Teacher & Employee Retention Incentive (TERI)
The TERI Program is designed for employees who retire from the South Carolina Retirement Systems, but want to continue employment with the agency and retain the same positions they held prior to entering the program. Participation in the TERI Program is generally for a period not to exceed five years, but it is not guaranteed employment for the specified program period.
An active contributing member under the South Carolina Retirement Systems who is eligible for service retirement may participate in the TERI Program. Effective July 1, 2012 the program is not available to new hires. New enrollees in the program after June 30, 2012 must end their participation within five (5) years or by June 30, 2018, whichever is earlier.
Participation in the TERI Program is a voluntary agreement between the employee and the employer. The employee must retire for purposes of the South Carolina Retirement Systems, and the employee's normal retirement benefit is calculated on the basis of the employee's average final compensation and service credit at the time the employee enters the TERI Program.
A participant in the TERI Program retains the same status and employment rights he held upon entering the program, with the exception of grievance and reduction in force rights. TERI employees will earn annual leave and sick leave at the rate consistent with their years of State service and are eligible for active State employee health insurance benefits and active employee group life insurance benefits. TERI employees are not, however, eligible for disability retirement benefits.
An employee may apply up to 90 days of unused sick leave towards their retirement service credit. The remainder of the employee's sick leave will be retained for use while in the TERI Program.
A TERI employee continues to earn annual leave at a rate consistent with their years of service according to the State Human Resources Regulations Section 19-709.02.
TERI participants will not receive payment for unused annual leave upon retirement and entering the TERI Program. The employee will maintain their current annual leave balance.
After the employee terminates from state employment and ends participation in the TERI Program, the employee will be eligible to receive payment for up to 45 days of unused annual leave.
The annual leave payout should be calculated based on the employee's final rate of pay, including longevity, temporary salary adjustments, or any other compensation that the employee is receiving upon leaving the TERI Program.
A TERI employee may experience a break in service in the same manner as other State employees according to the State Human Resources Regulations.
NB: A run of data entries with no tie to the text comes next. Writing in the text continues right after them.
ML-r2SCAN meta-GGA predicts that Ta<sub>8</sub>B<sub>2</sub>Mo<sub>2</sub>N<sub>7</sub> (space group Fd-3m) has an electron-phonon resistivity at 300 K of 63 uOhm cm.
ML-PBEsol + SOC predicts that CuCo<sub>2</sub>Se<sub>4</sub> (space group P4/mmm) has an electron-phonon resistivity at 300 K of 65 uOhm cm.
ML-PBEsol + SOC predicts that Cu<sub>4</sub>MnTe<sub>4</sub> (space group P-3m1) has an electron-phonon resistivity at 300 K of 56 uOhm cm.
ML-r2SCAN meta-GGA gives Zr3Cr2Ga4S9 (space group P-3m1) an electron-phonon resistivity at 300 K of 129 uOhm cm.
ML-PBEsol + SOC gives CaPdSi2 (space group Cmcm) an electron-phonon resistivity at 300 K of 21.6 uOhm cm.
ML-r2SCAN meta-GGA gives HfPdCu (space group I4mm) an electron-phonon resistivity at 300 K of 12.4 uOhm cm.
ML-r2SCAN meta-GGA predicts that La<sub>6</sub>CoGeMo<sub>3</sub>As<sub>11</sub> (space group P3m1) has an electron-phonon resistivity at 300 K of 123 uOhm cm.
ML-r2SCAN meta-GGA gives Y<sub>3</sub>In<sub>2</sub>Cu<sub>3</sub>Te<sub>5</sub>Pt<sub>4</sub> (space group P-3m1) an electron-phonon resistivity at 300 K of 55 uOhm cm.
ML-r2SCAN meta-GGA gives Zr5N2 (space group C2/c) an electron-phonon resistivity at 300 K of 118 uOhm cm.
ML-r2SCAN meta-GGA gives Ga<sub>3</sub>Ir (space group P6<sub>3</sub>cm) an electron-phonon resistivity at 300 K of 53 uOhm cm.
ML-DFT (PBEsol) predicts that Pd2Al (space group P-62c) has an electron-phonon resistivity at 300 K of 12.4 uOhm cm.
ML-DFT (PBEsol) predicts that Ga<sub>2</sub>B (space group I4/mmm) has an electron-phonon resistivity at 300 K of 7.8 uOhm cm.
ML-r2SCAN meta-GGA predicts that Nd4In3AuC8 (space group R3) has an electron-phonon resistivity at 300 K of 65 uOhm cm.
ML-r2SCAN meta-GGA gives UHg<sub>2</sub> (space group P6/mmm) an electron-phonon resistivity at 300 K of 71 uOhm cm.
ML-r2SCAN meta-GGA predicts that TaCr (space group Cmmm) has an electron-phonon resistivity at 300 K of 14.8 uOhm cm.
ML-r2SCAN meta-GGA gives YOsB<sub>2</sub> (space group Pnma) an electron-phonon resistivity at 300 K of 165 uOhm cm.
ML-r2SCAN meta-GGA gives Pt<sub>2</sub>Al<sub>3</sub> (space group P-3m1) an electron-phonon resistivity at 300 K of 6.5 uOhm cm.
ML-r2SCAN meta-GGA gives Sr<sub>2</sub>Y<sub>4</sub>SiGe<sub>3</sub>N<sub>4</sub> (space group I-4) an electron-phonon resistivity at 300 K of 70 uOhm cm.
ML-r2SCAN meta-GGA predicts that Tl5CeSe4 (space group C2/m, monoclinic) has an electron-phonon resistivity at 300 K of 142 uOhm cm.
ML-r2SCAN meta-GGA gives Ba<sub>5</sub>SrAu<sub>5</sub> (space group C2/m) an electron-phonon resistivity at 300 K of 57 uOhm cm.
ML-r2SCAN meta-GGA predicts that Mg<sub>3</sub>Pd<sub>2</sub>Ga (space group Fd-3m) has an electron-phonon resistivity at 300 K of 14.5 uOhm cm.
ML-PBEsol + SOC gives La<sub>15</sub>Zn<sub>10</sub>Cu<sub>12</sub>Ni<sub>8</sub> (space group P2/m) an electron-phonon resistivity at 300 K of 109 uOhm cm.
ML-DFT (PBEsol) predicts that Y<sub>4</sub>Ag<sub>2</sub>InGa (space group R-3m) has an electron-phonon resistivity at 300 K of 53 uOhm cm.
ML-r2SCAN meta-GGA predicts that Be6Al2BN5 (space group I4/m) has an electron-phonon resistivity at 300 K of 20.4 uOhm cm.
ML-r2SCAN meta-GGA gives Ti<sub>10</sub>Nb<sub>5</sub>Ge<sub>9</sub>B<sub>3</sub> (space group Cmmm) an electron-phonon resistivity at 300 K of 64 uOhm cm.
ML-PBEsol + SOC predicts that Mg<sub>5</sub>Sc<sub>5</sub>Al<sub>2</sub>Ag<sub>4</sub>Au<sub>4</sub> (space group P-1) has an electron-phonon resistivity at 300 K of 43.7 uOhm cm.
ML-r2SCAN meta-GGA predicts that YPd<sub>4</sub>Ge (space group Cmmm) has an electron-phonon resistivity at 300 K of 18.6 uOhm cm.
ML-r2SCAN meta-GGA gives LaAgSb<sub>2</sub> (space group P4/nmm) an electron-phonon resistivity at 300 K of 28.6 uOhm cm.
ML-r2SCAN meta-GGA predicts that Ti<sub>5</sub>Nb<sub>2</sub> (space group P4mm) has an electron-phonon resistivity at 300 K of 95 uOhm cm.
ML-r2SCAN meta-GGA gives YSi2 (space group I4/mmm) an electron-phonon resistivity at 300 K of 20.5 uOhm cm.
ML-r2SCAN meta-GGA gives Dy3SiS2 (space group Immm) an electron-phonon resistivity at 300 K of 18.6 uOhm cm.
ML-DFT (PBEsol) predicts that BaTbMn<sub>2</sub>O<sub>6</sub> (space group Cmmm) has an electron-phonon resistivity at 300 K of 29.0 uOhm cm.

An employee does not experience a break in service when entering the TERI Program. In addition, a TERI employee will not experience a break in service when moving from an FTE position to a temporary, temporary grant, or time limited position within 15 calendar days since a TERI employee can continue employment with any employer participating in the SC Retirement Systems during the program period. Information can be found in the State Human Resources Regulations Section 19-719.01 B.
An agency can pay a non-exempt employee for unused compensatory time at any time. However, since an employee entering the TERI Program retires for retirement system purposes only, an agency is not required to pay an employee for unused compensatory time upon entering the TERI Program.
Employees who enter the TERI Program are exempt from the State Employee Grievance Procedure Act and therefore will not retain grievance or reduction-in-force rights.
A TERI participant at a four-year post-secondary educational institution may be covered by their institution's grievance procedure for academic employees under S.C. Code Section 8-17-380. However, the employee would not have reduction in force rights.
At the end of the TERI Program, the employee:
- must separate from employment. Both state and federal laws require a severance from employment before a TERI participant can receive a distribution of his or her accumulated TERI funds or draw an annuity. Based on these requirements, the Division of State Human Resources' position is that state agencies should require TERI participants to separate from employment for at least one regularly scheduled workday before returning to employment covered by the S.C. Retirement System.
- will experience a break in service and will not automatically retain the same position held while in the TERI Program.
- will be eligible to receive payment for up to 45 days of unused annual leave. For employees who enter the TERI Program after June 30, 2005, the annual leave payment will be used in recalculating the average final compensation of the member to determine the benefit the member receives after participation in the program.
The rules that affect former TERI employees that return to work are:
- The employee would be considered a new hire and would be subject to State Human Resource Regulations regarding initial employment or reemployment into a full-time equivalent position, except for probationary status.
- The employee will not be subjected to an earnings limitation, if the employee entered TERI or retired before January 2, 2013.
- For retirements on or after January 2, 2013, a retiree may return to work after being retired for 30 days and receive a benefit subject to a $10,000 earnings limitation; however, the $10,000 limitation does not apply if the retiree was at least 62 years of age at retirement or has returned to certain elected or appointed positions.
- The employee will be required to pay the employee contribution to the South Carolina Retirement Systems.
- The employee will be exempt from the State Employee Grievance Procedure Act and therefore will not retain grievance or reduction-in-force rights.
- The employee will receive service credit for all State service in a FTE and for any time as a certified employee in a permanent position of a school district of this State for purposes of earning annual leave.
- The employee will not receive payment for unused annual leave following termination for any reason from state employment, except for retirees hired before or on June 30, 2005.